Held between December 25th and 30th, at Smaran Matshya Beej Khamar in the village Rahimpur, Kushtia, the five-day long event saw participation of creative exponents from Bangladesh, India, Nepal, Pakistan, and Sri Lanka. With contemporary art discourses as their guiding spirit, the participants produced multi-disciplinary art projects including environmental Installation, performance, sound and video installation.
An initiative of some young activists from divergent cultural fields in Bangladesh, the CRACK art camp was launched in 2007 with the leadership of Artist Shawon Akand in association with artist Delowar Hossain in Kushtia. Since the beginning, their praxis has been premised on relationality and progress through dialogues.
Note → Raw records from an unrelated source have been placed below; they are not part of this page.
["O", 0.1209, 0.628, 0.4557], ["O", 0.109, 0.663, 0.6117], ["O", 0.5314, 0.7363, 0.5467], ["N", 0.6151, 0.6137, 0.4583], ["Zr", 0.6154, 0.93, 0.9133], ["Zr", 0.1317, 0.1345, 0.5296], ["O", 0.8688, 0.3857, 0.9865], ["Zr", 0.5979, 0.1414, 0.8156], ["O", 0.1203, 0.5162, 0.7322], ["N", 0.4497, 0.9412, 0.7863], ["O", 0.6824, 0.4574, 0.5441], ["Zr", 0.1192, 0.8661, 0.5897], ["Zr", 0.1087, 0.8056, 0.7404], ["O", 0.2092, 0.4933, 0.9463], ["N", 0.0002, 0.9741, 0.7252], ["O", 0.7562, 0.244, 0.4891], ["Zr", 0.1397, 0.3203, 0.7424], ["Zr", 0.3458, 0.0817, 0.7542], ["O", 0.4955, 0.9482, 0.6886], ["O", 0.9755, 0.2187, 0.5464], ["Zr", 0.6678, 0.6329, 0.5247], ["O", 0.7732, 0.7448, 0.5657], ["Zr", 0.2702, 0.3285, 0.8266], ["N", 0.728, 0.7599, 0.7827], ["Zr", 0.5879, 0.8491, 0.7464], ["Zr", 0.5035, 0.3675, 0.7571], ["O", 0.926, 0.9346, 0.4647], ["Zr", 0.6587, 0.882, 0.5883], ["Zr", 0.7117, 0.4344, 0.8304], ["O", 0.4913, 0.9735, 0.4837], ["O", 0.2488, 0.1012, 0.9629], ["Zr", 0.3159, 0.3155, 0.6434], ["N", 0.3159, 0.4106, 0.7668], ["O", 0.7059, 0.7397, 0.6932], ["O", 0.3839, 0.9014, 0.9824], ["O", 0.6883, 0.2845, 0.7764], ["N", 0.2587, 0.2372, 0.584], ["N", 0.0192, 0.9893, 0.5532], ["N", 0.1099, 0.1102, 0.461], ["Zr", 0.6613, 0.6314, 0.9083], ["O", 0.8567, 0.4826, 0.7838], ["O", 0.7795, 0.5827, 0.8625], ["Zr", 0.8511, 0.898, 0.6846], ["O", 0.6717, 0.4695, 0.6357], ["O", 0.0294, 0.7517, 0.5405], ["O", 0.0914, 0.3813, 0.8073], ["O", 0.4644, 0.7112, 0.7258], ["N", 0.5124, 0.9841, 0.5668], ["O", 0.1583, 0.9264, 0.7965], ["Zr", 0.3036, 0.8333, 0.8184], ["Zr", 0.1122, 0.0573, 0.6724], ["N", 0.9892, 0.9361, 0.6368], ["N", 0.2373, 0.6923, 0.7822], ["O", 0.7409, 0.2497, 0.6868], ["O", 0.7775, 0.75, 0.4835], ["O", 0.9295, 0.4459, 0.6889], ["N", 0.7173, 0.8104, 0.8825], ["O", 0.267, 0.9983, 0.5435], ["O", 0.293, 0.7738, 0.8784], ["O", 0.6935, 0.5021, 0.7231], ["O", 0.9785, 0.1901, 0.6417], ["Zr", 0.8577, 0.7821, 0.8366], ["O", 0.7303, 0.0047, 0.9547], ["Zr", 0.3914, 0.855, 0.5277], ["Zr", 0.0217, 0.0597, 0.784], ["Zr", 0.2305, 0.2825, 0.948], ["O", 0.3609, 0.343, 0.9887], ["O", 0.4246, 0.4441, 0.5952], ["O", 0.5012, 0.1761, 0.7336], ["Zr", 0.8908, 0.8644, 0.5209], ["Zr", 0.853, 0.3572, 0.5336], ["N", 0.9418, 0.4554, 0.5885], ["Zr", 0.5241, 0.2935, 0.8932], ["N", 0.485, 0.208, 0.6367], ["N", 0.7601, 0.2462, 0.5898], ["O", 0.9111, 0.9581, 0.8217], ["O", 0.9514, 0.7231, 0.6972], ["O", 0.0477, 0.2598, 0.9529]]}, "definitions": "The barrier for holes is the channel's valence edge less the insulator's, and that for electrons is the insulator's conduction edge less the channel's. By our own rule, the glass's valence edge passes over one filled level for every 20 anions, which in oxides usually puts it 0.2 to 0.7 eV under the highest, and with nitrogen can put it further. Its conduction edge passes over up to as many empty levels that are spread over fewer than ten atoms.", "run_times": ["r²SCAN and HSE06 on the channel's crystal in our DFT code (8 atoms): 26 s on 16 vCPUs (Intel Xeon).", "melt, quench and vibrations of the glass with PET-MAD, 6 runs (104 atoms): 971 to 1,063 s each on 4 vCPUs (Intel Xeon).", "r²SCAN relaxation of the glass in our DFT code, 6 runs (104 atoms): 170 to 737 s each on 16 vCPUs (AMD EPYC, Intel Xeon).", "levels of the glass in our DFT code, once with HSE06 and twice with dielectric-dependent PBE0, 6 runs (104 atoms): 196 to 288 s each on 16 vCPUs (AMD EPYC).", "melt and quench of the insulator on the channel with PET-MAD, 10 runs (217 atoms): 793 to 1,263 s each on 16 vCPUs (AMD EPYC, Intel Xeon).", "r²SCAN relaxation of the stack in our DFT code, 10 runs (217 atoms): 101 to 197 s each on 16 vCPUs (AMD EPYC, Intel Xeon)."]}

adds its formation energy, with atoms taken from or given to the bulk. That is an effective energy at 300 °C, with the chemical potentials that the bulk's single defects set at the exact composition. δD is its number per area in equilibrium, with its vibrations' entropy, times its diffusion coefficient and an atom's volume, on a terrace with no steps or thermal expansion. Neither δD nor the activation energy is given where it forms for under 0.15 eV, since the face would then not stay in this form. Rates are from classical harmonic transition-state theory, with the forms in equilibrium with each other, and are poor for barriers under about 0.15 eV. All methods use r²SCAN's vibrations of all the free atoms. Diffusion is that of a walk on the listed hops, with the limiting hop's prefactor for the minor ones. Its count of parallel paths can be threefold off. The temperatures stand for a working chip, an accelerated test and the hottest step in making its wiring, at zero pressure. The current's force isn't calculated here. Lengths are in Å, volumes in Å³, charges in e and moments in μB. Bader charges are rough, and are left out where the program found their basins unstable. In r²SCAN the Al adatom on (100) rests as Al on Li's site and Li adatom, which is 0.09 eV lower, and its barrier counts from there.", "search": {"about": "The potential tried the extra atom's hops, alone and in exchange with a neighbour. The defect could have at most two further misplaced atoms or empty sites, within about 5 Å, and no deeper than 1.6 Å. It sought no saddle over 7 eV. r²SCAN screened the likely hops by single points, and refined the lowest routes by climbing-image elastic bands.", "on the potential": {"forms": 4, "elastic bands": 36}, "in r²SCAN": {"single points": 13, "relaxations": 2, "elastic bands": 2}}, "effective formation energy of its lowest form, eV": {"r²SCAN": 0.23, "PBEsol": 0.2, "RPBE": 0.22, "spread": "0.03 eV, or 16% of their mean size"}, "supercell": [[16.0039, 0.0, 0.0], [0.0, 16.0039, 0.0], [0.0, 0.0, 23.0]], "top layers of the clean face, in r²SCAN": {"Li": {"mean Bader charge": 0.87}, "Al": {"mean Bader charge": -0.58}}, "forms, with energies over each method's lowest": [{"form": 1, "energy, eV": {"r²SCAN": 0.0, "PBEsol": 0.0, "RPBE": 0.0}, "in r²SCAN": {"parts": [{"part": "Al on Li's site", "site's depth under the top": 0.0, "neighbours": {"Al": "2 at 2.73, 1 at 2.79, 2 at 2.80, 2 at 2.83, 1 at 2.92", "Li": "1 at 2.73"}, "Bader charge": -0.14}, {"part": "Li adatom", "height over the top": 1.72, "straight beneath": "Al, 4.1 down", "neighbours": {"Al": "1 at 2.73, 2 at 2.83", "Li": "1 at 3.06"}, "Bader charge": 0.88}], "the parts' distances from each other, from an antisite's lattice site": [2.41], "structure": {"elements, in order": "Li16Al48Li32Al65", "positions": [[0.0, 0.0, 6.5], [0.0, 4.001, 6.5], [0.0, 8.0019, 6.5], [0.0, 12.0029, 6.5], [4.001, 0.0, 6.5], [4.001, 4.001, 6.5], [4.001, 8.0019, 6.5], [4.001, 12.0029, 6.5], [8.0019, 0.0, 6.5], [8.0019, 4.001, 6.5], [8.0019, 8.0019, 6.5], [8.0019, 12.0029, 6.5], [12.0029, 0.0, 6.5], [12.0029, 4.001, 6.5], [12.0029, 8.0019, 6.5], [12.0029, 12.0029, 6.5], [2.0005, 2.0005, 6.5], [2.0005, 0.0, 8.5005], [0.0, 2.0005, 8.5005], [2.0005, 6.0015, 6.5], [2.0005, 4.001, 8.5005], [0.0, 6.0015, 8.5005], [2.0005, 10.0024, 6.5], [2.0005, 8.0019, 8.5005], [0.0, 10.0024, 8.5005], [2.0005, 14.0034, 6.5], [2.0005, 12.0029, 8.5005], [0.0, 14.0034, 8.5005], [6.0015, 2.0005, 6.5], [6.0015, 0.0, 8.5005], [4.001, 2.0005, 8.5005], [6.0015, 6.0015, 6.5], [6.0015, 4.001, 8.5005], [4.001, 6.0015, 8.5005], [6.0015, 10.0024, 6.5], [6.0015, 8.0019, 8.5005], [4.001, 10.0024, 8.5005], [6.0015, 14.0034, 6.5], [6.0015, 12.0029, 8.5005], [4.001, 14.0034, 8.5005], [10.0024, 2.0005, 6.5], [10.0024, 0.0, 8.5005], [8.0019, 2.0005, 8.5005], [10.0024, 6.0015, 6.5], [10.0024, 4.001, 8.5005], [8.0019, 6.0015, 8.5005], [10.0024, 10.0024, 6.5], [10.0024, 8.0019, 8.5005], [8.0019, 10.0024, 8.5005], [10.0024, 14.0034, 6.5], [10.0024, 12.0029, 8.5005], [8.0019, 14.0034, 8.5005], [14.0034, 2.0005, 6.5], [14.0034, 0.0, 8.5005], [12.0029, 2.0005, 8.5005], [14.0034, 6.0015, 6.5], [14.0034, 4.001, 8.5005], [12.0029, 6.0015, 8.5005], [14.0034, 10.0024, 6.5], [14.0034, 8.0019, 8.5005], [12.0029, 10.0024, 8.5005], [14.0034, 14.0034, 6.5], [14.0034, 12.0029, 8.5005], [12.0029, 14.0034, 8.5005], [0.0062, 0.0009, 10.5163], [0.0063, 3.9996, 10.5199], [14.0036, 2.0389, 14.8526], [0.0032, 8.0029, 10.5232], [14.0036, 5.9973, 14.8568], [0.0077, 11.9987, 10.5127], [14.0038, 9.8857, 14.7417], [3.999, -0.0065, 10.5237], [2.0278, 13.9943, 14.8557], [4.0057, 4.0008, 10.5226], [1.9945, 1.9907, 14.8632], [4.0026, 8.0046, 10.5216], [2.0135, 5.9944, 14.8583], [3.9972, 12.0002, 10.5304], [1.9711, 10.0176, 14.8731], [8.0039, -0.0063, 10.5237], [6.0017, 14.0, 14.87], [7.9971, 4.0009, 10.5227], [6.0016, 1.9954, 14.8586], [8.0004, 8.0045, 10.5216], [6.0015, 6.0096, 14.8506], [8.0057, 12.0, 10.5304], [6.0017, 9.9921, 14.866], [11.997, 0.0011, 10.5165], [9.9757, 13.9945, 14.8551], [11.9967, 3.9995, 10.5198], [10.0079, 1.9912, 14.8625], [11.9997, 8.0028, 10.5232], [9.9896, 5.9944, 14.858], [11.9959, 11.9989, 10.513], [10.0322, 10.0177, 14.8732], [14.0053, 12.3136, 16.6104], [2.0062, 1.9998, 10.5645], [1.9876, -0.0094, 12.603], [-0.0001, 1.9892, 12.596], [4.0041, -0.0004, 14.4264], [2.0058, 5.9997, 10.5622], [2.0033, 3.9947, 12.5865], [0.0065, 5.9933, 12.5741], [4.0061, 3.9955, 14.4155], [1.998, 10.0093, 10.5749], [2.0035, 8.0038, 12.5813], [-0.0047, 10.0213, 12.6046], [3.9926, 8.0082, 14.4211], [2.0031, 13.9918, 10.5706], [1.9566, 12.002, 12.6517], [0.0073, 13.9925, 12.5626], [4.0095, 11.9915, 14.435], [6.0014, 1.994, 10.5636], [6.0015, -0.0064, 12.5861], [3.9987, 1.9925, 12.5872], [7.9994, -0.0005, 14.4261], [6.0014, 6.0045, 10.5661], [6.0012, 3.9986, 12.5782], [4.0033, 6.0029, 12.585], [7.9966, 3.9957, 14.4154], [6.0017, 10.0057, 10.5681], [6.0016, 8.0062, 12.5872], [3.9931, 10.0065, 12.5908], [8.0106, 8.0082, 14.4213], [6.0015, 13.9971, 10.562], [6.0017, 11.9989, 12.5935], [3.9937, 13.9955, 12.5988], [7.9941, 11.9917, 14.4349], [9.9966, 2.0, 10.5645], [10.0153, -0.0088, 12.6025], [8.0041, 1.9927, 12.5873], [12.03, -0.018, 14.4566], [9.9971, 5.9996, 10.5622], [9.9997, 3.9947, 12.5865], [7.9995, 6.0029, 12.5849], [11.9933, 4.0052, 14.4212], [10.005, 10.0093, 10.5751], [9.9996, 8.0037, 12.5813], [8.0102, 10.0064, 12.5909], [11.989, 7.9786, 14.4114], [9.9997, 13.9919, 10.5703], [10.047, 12.0022, 12.6517], [8.0096, 13.9957, 12.5988], [12.1211, 12.0344, 14.519], [14.0037, 2.0141, 10.5451], [14.0034, 0.0236, 12.5329], [12.0033, 1.9896, 12.5956], [-0.0277, -0.0185, 14.457], 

0.9323], ["Hf", 0.5204, 0.8646, 0.6969], ["Hf", 0.7899, 0.5481, 0.813], ["O", 0.1644, 0.2049, 0.8958], ["O", 0.8455, 0.6273, 0.9082], ["O", 0.5202, 0.0036, 0.6678], ["O", 0.2797, 0.0064, 0.8475], ["O", 0.1566, 0.3166, 0.6695], ["O", 0.818, 0.6696, 0.6695], ["Hf", 0.4529, 0.5014, 0.8212], ["O", 0.5339, 0.7078, 0.727], ["Hf", 0.4679, 0.1803, 0.8343], ["Hf", 0.8422, 0.3135, 0.8656], ["O", 0.9212, 0.7446, 0.79], ["O", 0.0611, 0.056, 0.8315], ["Hf", 0.9779, 0.0833, 0.8742], ["O", 0.3382, 0.18, 0.6686], ["O", 0.4056, 0.3157, 0.8417], ["O", 0.0127, 0.4917, 0.9605], ["O", 0.9606, 0.9079, 0.896], ["Hf", 0.6672, 0.5176, 0.9345], ["Hf", 0.1627, 0.1344, 0.6993], ["O", 0.5, 0.512, 0.9621], ["O", 0.0105, 0.9698, 0.9606], ["Ti", 0.5089, 0.3144, 0.6942], ["O", 0.0107, 0.0389, 0.768], ["O", 0.2035, 0.75, 0.8381], ["O", 0.9016, 0.188, 0.9011], ["O", 0.021, 0.0053, 0.6681], ["O", 0.2755, 0.5104, 0.835], ["O", 0.0198, 0.5114, 0.6683], ["O", 0.408, 0.7769, 0.9061], ["O", 0.3353, 0.8441, 0.7181], ["Ti", 0.4879, 0.6949, 0.9321], ["Ti", 0.6749, 0.9503, 0.8311], ["O", 0.7322, 0.2926, 0.9105], ["O", 0.147, 0.7987, 0.9623], ["O", 0.5155, 0.4911, 0.6703], ["O", 0.1599, 0.7796, 0.9047], ["O", 0.8893, 0.314, 0.736], ["Hf", 0.8713, 0.128, 0.7534], ["O", 0.6834, 0.3225, 0.8422], ["O", 0.3361, 0.6943, 0.6707], ["O", 0.8404, 0.1466, 0.8449]]}, "definitions": "The barrier for holes is the channel's valence edge less the insulator's, and that for electrons is the insulator's conduction edge less the channel's. By our own rule, the glass's valence edge passes over one filled level for every 20 anions, which in oxides usually puts it 0.2 to 0.7 eV under the highest, and with nitrogen can put it further. Its conduction edge passes over up to as many empty levels that are spread over fewer than ten atoms.", "notes_on_the_results": {"known_limit": "Against 12 measured cases on GaN and SiC, ten of this method's conduction edges were within about 0.8 eV, as often high as low. MgO's was about 3 eV too low, and that of an oxide of Al and Ti 1.5 eV too high. So a change in the barrier for electrons between insulators was no better than predicting none. "}, "run_times": ["r²SCAN and HSE06 on the channel's crystal (8 atoms): 8 s on 16 vCPUs (Intel Xeon).", "melt, quench and vibrations of the glass with PET-MAD, 6 runs (99 atoms): 1,071 to 1,687 s each on 4 vCPUs (AMD EPYC, Intel Xeon).", "r²SCAN relaxation of the glass in the DFT code, 6 runs (99 atoms): 210 to 593 s each on 16 vCPUs (AMD EPYC).", "levels of the glass in the DFT code, once with HSE06 and twice with dielectric-dependent PBE0, 6 runs (99 atoms): 359 to 707 s each on 16 vCPUs (AMD EPYC, Intel Xeon).", "melt and quench of the insulator on the channel with PET-MAD, 10 runs (270 atoms): 765 to 1,961 s each on 16 vCPUs (AMD EPYC, Intel Xeon).", "r²SCAN relaxation of the stack in the DFT code, 10 runs (366 atoms): 201 to 482 s each on 16 vCPUs (AMD EPYC)."]}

Curated by Satadru Savon Bhanduri (India) and Shawon Akand (Bangladesh), the 6th edition of the Art Camp examined the trope 'Achinpur' (unknown place, in literal translation) which recurs in Baul song and Baul philosophy of Bengal. A culturally-philosophically loaded term as Achinpur begets a plethora of questions: Where is that place? What is the structure of such an unknown and unknowable locus; and what is the nature of this terrain?
These issues as well as what Sigmund Freud had once mentioned as 'unconscious', guided the participants as each set out to form one's own response to the conundrum called Achinpur.